• This page, Other Matters: Holyoke Community College Foundation Could Improve Its Internal Controls Over Financial Management, is offered by
  • Office of the State Auditor

Other Matters: Holyoke Community College Foundation Could Improve Its Internal Controls Over Financial Management

Although expenditures were budgeted and made properly, the audit urges HCCF to improve documentation of accounting practices and disclosure of related-party transactions.

Table of Contents

Overview

The expenditures of Holyoke Community College Foundation were used for the exclusive benefit of the college. However, during our audit fieldwork, we noted areas for improvement in the existing internal control environment that we would like to bring to management’s attention. These areas include the following:

  • As of June 30, 2019, the foundation managed $19.3 million of assets that supported the growth and improvement of Holyoke Community College. During our review, we noted that the foundation did not have documented accounting policies and procedures to guide management in performing daily accounting activities.

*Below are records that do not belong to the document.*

Computed values

orthorhombic KB3H8 (space group Cmcm), neutral V_K, 72-atom supercell, referenced to the pure elements
functional: PET-OMAD-S (machine-learned potential)
formation enthalpy: 2.9 eV

(110)-oriented tetragonal Sc5Ru4Rh surface (space group P4/mmm), 4.5 Å thick layer
functional: HSE06
WF: 3.5 eV

(110)-oriented orthorhombic CaSnO3 surface (space group Cmcm), 6.0 Å thick layer
functional: PBEsol
E_vac − E_CBM: 3.4 eV

Mg2PtSn (space group P4/mmm)
functional: PBEsol
softest optical mode frequency at q = 0 (negative if unstable): 53.88 1/cm

tetragonal La2Ni3PtSi3Ge (space group P-4m2)
functional: SevenNet-0 (machine-learned potential)
excess enthalpy over a mechanical mixture of P-4m2 La2Ni3PtGe4 and P-4m2 La2Ni3PtSi4: 1.621 meV/atom

Rb2CdF2Cl2, thin (100)-oriented layer, slab thickness of about 9 Å, indexed in the ordered cell, Cd atoms nearest the surface replaced with Cu
functional: vdW-DF-cx
total magnetic moment per atom: 0.0 μB per atom

SrCd6Zn3Ag (space group P-6m2)
functional: PET-OMat-S (machine-learned potential)
Hill shear modulus: 13.36 GPa
E_Hill: 36.71 GPa
elastic modulus C11: 64.50 GPa
elastic modulus C12: 44.17 GPa
elastic modulus C13: 36.35 GPa
elastic modulus C33: 73.49 GPa

tetragonal CaPtPdGa2 (space group P4/nmm)
functional: r2SCAN
E_f: -0.9 eV per atom

trigonal PbGeTeO6 (space group P312)
functional: HSE06
unit-cell parameter a: 5.090 angstrom
c-axis lattice parameter: 5.511 angstrom
mass density: 6.760 g/cc
average nearest-neighbour interatomic distance: 1.979 angstrom
shortest interatomic distance d_min: 1.902 angstrom
lab value: a = 5.089, c = 5.449 Å (powder, X-ray diffraction)

(001)-oriented cubic MnTe2 surface (space group Pa-3), 6.3 Å thick layer
functional: PBEsol
total magnetic moment per atom: 1.0 μB per atom

monoclinic Be8PO7 (space group Cm), two dopants in close proximity
functional: r²SCAN0
remark: doubtful: it includes the strain energy of another functional's geometry
binding energy E_b of the defect pair (negative for attraction): -4.815 eV

wolframite-type ScTaO4, Se_Ta, 1 of 4 replaced
functional: r²SCAN+D3(BJ)
substitution energy: 10.1 eV

Sc2Co2Si (space group Immm)
functional: MACE-MPA-0 (machine-learned potential)
softest optical mode frequency at q = 0 (negative if unstable): 137.6 1/cm

monoclinic SnPbGe10S2Se10 (space group Cm)
functional: r2SCAN
conduction-band effective mass: 0.17 m_0

B24C5As (space group Cm), far pair
functional: HSE06
calculated largest energy gap near the Fermi level: 3.022 eV
calculated occupied-unoccupied gap: 0.000 eV

tetragonal Ta3Mo2 (space group I4/mmm)
functional: HSE06
remark: doubtful: it includes the strain energy of another functional's geometry
E_f: -0.2 eV per atom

Since the executive director and the board of directors share the responsibility of financial accounting for the foundation, they should work together to document accounting policies and procedures in a manual that can be used to support succession training and increase the transparency of this critical function.

  • The foundation has procedures that require all board members, upon appointment and annually thereafter, to make full, written disclosures of potential conflicts of interest that may interfere with their ability to serve. The foundation is also required to disclose all related-party transactions1 in its financial statements.

During our review of the foundation’s audited financial statements, we noted that certain businesses associated with the foundation’s board members provided goods and services to the foundation. These relationships were disclosed in the foundation’s financial statements. However, three of the payments made to those businesses, totaling $21,618, were not disclosed as related-party transactions in the financial statements. Not properly identifying and disclosing related-party transactions could adversely affect the integrity of the foundation’s decision-making process.

The foundation should closely monitor all financial transactions to ensure that all related-party transactions are identified and properly disclosed.

1.     A related party is an individual with significant influence over an organization. A related-party transaction is a transaction between such an individual and the organization.